In general, conjugated polymers are defined as bond-alternating linear chains of carbon atoms in the sp2pz configuration. The number of π-bands in the electronic structure of a conjugated polymer is determined by the number of atoms in the repeat unit. If there are n atoms in the main chain of the repeat unit, the π-band is divided into n subbands.
Poly(phenylene vinylene) (PPV) is an alternating copolymer with repeat units of polyacetylene and poly(paraphenylene). PPV and its soluble derivatives are the prototypical luminescent semi-conducting polymers. There are eight carbon atoms in the repeat unit, hence the pi-band is split into eight subbands. Each subband can hold two electrons per atom. Thus, four lowest subbands are filled (π-subbands) and the four highest subbands are empty (π*-subbands). Consequently, PPV is not metallic, as there are no partially filled bands.

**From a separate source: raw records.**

DFT (PBE) run on Al1 Au1 Cr4 S8 (space group F-43m, #216) finished: ρ = 4.453 g/cm3, average nearest-neighbour interatomic distance = 2.347 Å, unit-cell parameter a = 10.09 Å, Au-site bond length averaged over the 4 nearest neighbours = 2.430 Å
AM05 run on cubic perovskite KZnF3 (space group Pm-3m) finished: average ε∞ = 2.363, isotropically averaged refractive index n(λ → ∞) = 1.537, signed birefringence (nε − nω) = 0.000 [experiment: electronic permittivity 2.17 (single crystal, infrared reflectivity at room temperature), refractive index 1.53 (at 589 nm)]
DFT (PBE) run on Co9 Fe1 (space group P-6m2, #187) finished: mean density of states in a window of roughly ±0.2 eV centred on EF = 0.950 states/eV per atom, spin polarization ratio near the Fermi energy = -62.99 %, highest spin magnetic moment among all atomic sites = 2.388 Bohr magnetons
DFT-LDA run on KAg2NbS4 (space group I-42m) (remark: doubtful) finished: hole effective mass (harmonic mean over directions) = 0.519 m_e
DFT (PBEsol) run on Na2 O6 Sn1 W1 (space group R-3, #148) finished: bulk modulus B = 142 GPa
DFT (PBEsol) run on monoclinic wolframite scandium niobate, (001)-plane biaxial strain: +2%, cell clamped out of plane finished: electron effective mass = 1.63 m_e
DFT-LDA run on SnSi4Ge5 (space group I-4m2), -3.6% biaxial strain in the (001) plane finished: V/N = 20.8 Å^3/atom
DFT (r2SCAN) run on HfCl4 (hafnium tetrachloride) (space group P2/c, #13) (remark: doubtful) finished: hole effective mass (harmonic mean over directions) = 1.726 m_e
rSCAN run on Mo1 O5 Zr1 (space group Pm, #6), biaxial ε∥ = +1%, (010) plane finished: computed band-gap energy = 1.19 eV
SevenNet-0 (machine-learned potential) run on BaZrTi2O7 (space group Imma) finished: bulk modulus B = 159 GPa
MACE-MPA-0 (machine-learned potential) run on Cr1 Mo2 N3 (space group R-3c, #167) (remark: without LO-TO splitting) finished: top zone-centre optical mode = 623 cm-1
DFT (PBEsol) run on BeZn3Te4 (space group P3m1) finished: unit-cell parameter a = 4.199 Å, unit cell dimension c = 13.87 Å, ρ = 5.608 g/cm3, average nearest-neighbour interatomic distance = 2.554 Å, d_min(Be–first shell) = 2.444 Å, distance from beryllium to the furthest atom in its first coordination sphere = 2.531 Å
DFT (PBE) run on Ca1 Pb3 (space group Pm-3m, #221), same cell size and shape as LaPb3 (remark: doubtful) finished: mean density of states in a window of roughly ±0.2 eV centred on EF = 0.387 states/eV per atom, average Fermi velocity = 4.783 10⁵ m/s
DFT-LDA run on O5 Sb1 Ta1 (space group Pm, #6) finished: static εr = 22.6
DFT (PBEsol) run on Al2 Ni1 Ru1 (space group Cmmm, #65) finished: V/N = 12.5 Å^3/atom
DFT (PBE) run on Al4 Co3 (space group Cm, #8) finished: V/N = 13.1 Å^3/atom
PBE+D3(BJ) run on TiS2 (titanium disulfide) (space group P-3m1, #164), [1-100] axis strained uniaxially by +2.4% finished: lowest ω_opt(Γ) (< 0 if imaginary) = 153.9 cm-1
DFT (PBE) run on O10 Sb1 Ta1 V2 (space group Pm, #6) finished: computed band-gap energy = 1.31 eV
DFT (PBEsol) run on Pd7 Se2 (space group P21/c, #14), (010)-plane biaxial strain: -3.6%, cell clamped out of plane finished: mean density of states in a window of roughly ±0.4 eV centred on EF = 0.509 states/eV per atom, strain-induced change in total energy = 48.67 meV atom⁻¹, direction-averaged in-plane stress σip (positive for tension) = -15.63 GPa
optB88-vdW run on B4 Fe1 Ni3 (space group Pm, #6) (remark: doubtful: it includes the strain energy of another functional's geometry) finished: ΔEf = -0.24 eV/atom
DFT (r2SCAN) run on Cl3 Cs1 Cu2 (space group Cmcm, #63), (001)-plane biaxial strain: +4.5%, cell clamped out of plane finished: electron effective mass = 0.44 m_e
DFT (r2SCAN) run on ZrW4N5 (space group I4/m) finished: computed band-gap energy = 0.00 eV
RPBE run on Bi1 Ca2 O6 Ta1 (space group P4/mmm, #123) finished: V/N = 15.8 Å^3/atom
DFT-LDA run on Cd1 Se2 Si1 (space group P-6m2, #187), [0001] axis strained uniaxially by -2% finished: computed band-gap energy = 0.00 eV
DFT (r2SCAN) run on Mo1 Zn3 (space group Pm-3m, #221) finished: bulk modulus B = 154 GPa
DFT-LDA run on Co7 Ge6 Sc4 (space group Im-3m, #229), [111] axis strained uniaxially by +0.8% finished: unit-cell parameter a = 7.672 Å, ρ = 7.562 g/cm3, average nearest-neighbour interatomic distance = 2.454 Å, d_min(Ge–first shell) = 2.373 Å, distance from germanium to the furthest atom in its first coordination sphere = 2.430 Å, average lateral strain = -0.177 % [experiment: unstrained Co7 Ge6 Sc4 (U4Re7Si6 type, Im-3m): a = 7.85 Å]
optB86b-vdW run on C1 Ga1 Ru3 (space group Pm-3m, #221) (remark: without LO-TO splitting) finished: top zone-centre optical mode = 570 cm-1
PBE+D3(BJ) run on Br1 Nb1 P1 (space group P-6m2, #187), (0001)-plane biaxial strain: +1.5%, cell clamped out of plane finished: strain-induced change in total energy = 2.804 meV atom⁻¹, direction-averaged in-plane stress σip (positive for tension) = 1.719 GPa
DFT (r2SCAN) run on Ge2 Si1 Sn3 (space group Imm2, #44), biaxial ε∥ = +1%, (001) plane (remark: doubtful) finished: mean density of states in a window of roughly ±0.2 eV centred on EF = 0.055 states/eV per atom
PBE+D3(BJ) run on Nb2 Re2 Se7 Te1 (space group Pm, #6), (001)-plane biaxial strain: +3%, cell clamped out of plane finished: mean density of states in a window of roughly ±0.4 eV centred on EF = 0.595 states/eV per atom, strain-induced change in total energy = 21.23 meV atom⁻¹, direction-averaged in-plane stress σip (positive for tension) = 5.148 GPa
RPBE run on Ag1 In1 Sn2 (space group C2/m, #12) finished: mean density of states in a window of roughly ±0.2 eV centred on EF = 0.443 states/eV per atom, average Fermi velocity = 10.42 10⁵ m/s
DFT (PBEsol) run on Ba1 O6 Sr1 Zr2 (space group P4/mmm, #123) finished: electron effective mass = 0.48 m_e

The energy difference between the highest occupied pi-subband and the lowest unoccupied pi*-subband is the π-π* energy gap of the polymer.
Problems with energy band theory for conjugated polymers:
- In the solid state, all macromolecules have some degree of disorder. This causes localization of electronic states, band tailing, and general broadening of the optical transitions. Due to this disorder, even heavily doped polymers may behave as insulators rather than metals. This can be mitigated by using chain extended and chain aligned polymers with structures which approach those of idealized ordered materials. For example, by gel-processing blends of cunjugated polymers in polyethylene, a high degree of structural order may be obtained.
- Two-fold coordination of linear conjugated polymers and the bond-length proportionality to bond-strength in conjugated systems results in a fundamental coupling between electronic and chemical structures. As a result, the elementary excitations in semi-conducting polymers are not the same as in classic inorganic semi-conductors. In particular, the electrons and holes that we are familiar with as charge carriers must also involve lattice relaxation terms. This lattice relaxation in the excited state is a geometric effects which results in self-localization and is responsible for the formation of solitons, polarons, and bipolarons.
- The basic band description ignores correlations between electrons which originate from electron-electron repulsive interactions.